Gallup: Economic Optimism Highest in D.C.
While most states' economic confidence showed some improvement in 2013, only the District of Columbia had an overall positive outlook, according to data from Gallup. West Virginia remained the least economically optimistic state.
While every state had an overall negative Economic Confidence Index number, the District of Columbia’s was plus-19. Massachusetts and Minnesota rounded out the top three, with minus-1 and minus-2 ratings, respectively. In West Virginia, the least optimistic state, the index score fell to minus-44, down from minus-42. Alaska had the second-lowest score: minus-32.
(The Gallup Economic Confidence Index is a composite of Americans’ opinions about the current state of the economy and its direction.)
Some states improved drastically. Connecticut jumped 14 points to minus-10, and California gained 13 points and now stands at minus-5, the fourth-highest score nationwide.
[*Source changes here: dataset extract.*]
Calculated properties

RuCo4Si10 [Immm] (+0.75% (001) biaxial strain) was studied in DFT-PBE, where its largest Co–ligand distance in the first coordination shell equals 2.344 Å and its perpendicular strain ε⊥ along the (001) normal equals -0.895 %. Ir3Co [Cmmm] (+1.5% (001) biaxial strain) was studied in DFT-PBEsol, where its largest Co–ligand distance in the first coordination shell equals 2.694 Å and its perpendicular strain ε⊥ along the (001) normal equals -0.766 %. CoNiSi2 [Pmn21] (-1% (100) biaxial strain) was studied in DFT-PBE, where its largest Co–ligand distance in the first coordination shell equals 2.741 Å and its perpendicular strain ε⊥ along the (100) normal equals 1.735 %. Within DFT-PBEsol, Co2PtNiSi4 [Pm] (-3% (001) biaxial strain) is found to have a largest Co–ligand distance in the first coordination shell of 2.854 Å and a perpendicular strain ε⊥ along the (001) normal of 2.847 %. Sc3CoB2C2 [Imm2] (-0.5% (010) biaxial strain) was studied in DFT-PBEsol, where its largest Co–ligand distance in the first coordination shell equals 2.086 Å and its perpendicular strain ε⊥ along the (010) normal equals 0.469 %. CoNi3B2 [Fmm2] (ε_[001] = -1.5%, uniaxial) was studied in DFT-PBE, where its largest Co–ligand distance in the first coordination shell equals 2.716 Å and its average strain perpendicular to the loading direction equals 0.454 %. Co3NiSi8 [Cmmm] (ε_[010] = +1%, uniaxial) was studied in DFT-PBEsol, where its largest Co–ligand distance in the first coordination shell equals 2.310 Å and its average strain perpendicular to the loading direction equals -0.374 %. Co2GeSi [P21] (-1% uniaxial strain along [100]) was studied in DFT-PBEsol, where its largest Co–ligand distance in the first coordination shell equals 2.790 Å and its average strain perpendicular to the loading direction equals 0.312 %. IrCo5 [Cmmm] (ε_[100] = -2%, uniaxial) was studied in DFT-PBEsol, where its largest Co–ligand distance in the first coordination shell equals 2.549 Å and its average strain perpendicular to the loading direction equals 0.780 %. FeCoPtNi [Pmmm] (-0.8% (010) biaxial strain) was studied in DFT-PBEsol, where its largest Co–ligand distance in the first coordination shell equals 2.580 Å and its perpendicular strain ε⊥ along the (010) normal equals 0.950 %. CoPdTe4 [P2/m] (-0.8% (001) biaxial strain) was studied in DFT (LDA), where its largest Co–ligand distance in the first coordination shell equals 2.517 Å and its perpendicular strain ε⊥ along the (001) normal equals 0.627 %. Within DFT-r2SCAN, CoNiCuAl3 [Cmcm] (at 3 GPa) is found to have a largest Co–ligand distance in the first coordination shell of 2.924 Å and a volume change of -1.796 %. FeCoB2 [Pmc21] (ε_[001] = +0.8%, uniaxial) was studied in DFT-PBE, where its largest Co–ligand distance in the first coordination shell equals 2.141 Å and its average strain perpendicular to the loading direction equals -0.251 %. Within DFT-PBE, Fe2CoNi [P2/m] (-0.8% (100) biaxial strain) is found to have a largest Co–ligand distance in the first coordination shell of 2.464 Å and a perpendicular strain ε⊥ along the (100) normal of 0.460 %. WCo7 [Pmm2] was studied in DFT-PBE, where its largest Co–ligand distance in the first coordination shell equals 2.651 Å. CoPt2NiSi4 [Pm] (-1% uniaxial strain along [001]) was studied in DFT-PBEsol, where its largest Co–ligand distance in the first coordination shell equals 2.407 Å and its average strain perpendicular to the loading direction equals 0.335 %. CoB [Pnma] (+2.4% uniaxial strain along [010]) was studied in DFT-PBE, where its largest Co–ligand distance in the first coordination shell equals 2.165 Å and its average strain perpendicular to the loading direction equals -0.773 %. Within DFT-PBEsol, Co4HfZrSi4 [C2/m] (-3% uniaxial strain along [100]) is found to have a largest Co–ligand distance in the first coordination shell of 2.223 Å and an average strain perpendicular to the loading direction of 0.952 %. CoPbH3 [Cmcm] (under an applied pressure of 1 GPa) was studied in rVV10, where its largest Co–ligand distance in the first coordination shell equals 1.648 Å and its volume change equals -2.738 %. Within DFT-PBEsol, Pt5CoSi2Ge [Pm] (-1% (001) biaxial strain) is found to have a largest Co–ligand distance in the first coordination shell of 2.343 Å and a perpendicular strain ε⊥ along the (001) normal of 1.253 %. Within DFT-PBEsol, Li2CoCl4 [Cmmm] (ε_[010] = +0.5%, uniaxial) is found to have a largest Co–ligand distance in the first coordination shell of 2.408 Å and an average strain perpendicular to the loading direction of -0.112 %. ZrTiCo2Si4 [Pm] (+2% biaxial strain in the (100) plane) was studied in DFT-PBEsol, where its largest Co–ligand distance in the first coordination shell equals 2.578 Å and its perpendicular strain ε⊥ along the (100) normal equals -1.547 %. FeCoB [Ima2] (-0.75% (001) biaxial strain) was studied in DFT (LDA), where its largest Co–ligand distance in the first coordination shell equals 2.620 Å and its perpendicular strain ε⊥ along the (001) normal equals 0.688 %. Within DFT-PBE, CoWP [Pnma] is found to have a largest Co–ligand distance in the first coordination shell of 2.339 Å.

The biggest losers were South Dakota and the District of Columbia (despite its positive overall number); each lost 10 points as their economic optimism shrunk.
The varied economic outlook could have an effect on the midterm elections. “Candidates running on Republican tickets can attempt to paint this economic dissatisfaction as the fault of the Democratic president,” said Gallup’s Justin McCarthy. “Democratic candidates, on the other hand, will have to be sensitive to the low levels of economic confidence across the country -- particularly for Democrats running in the bottom 10 states.”
The results are based on interviews with 178,071 adults conducted in 2013 and have a margin of error of plus or minus one percentage point.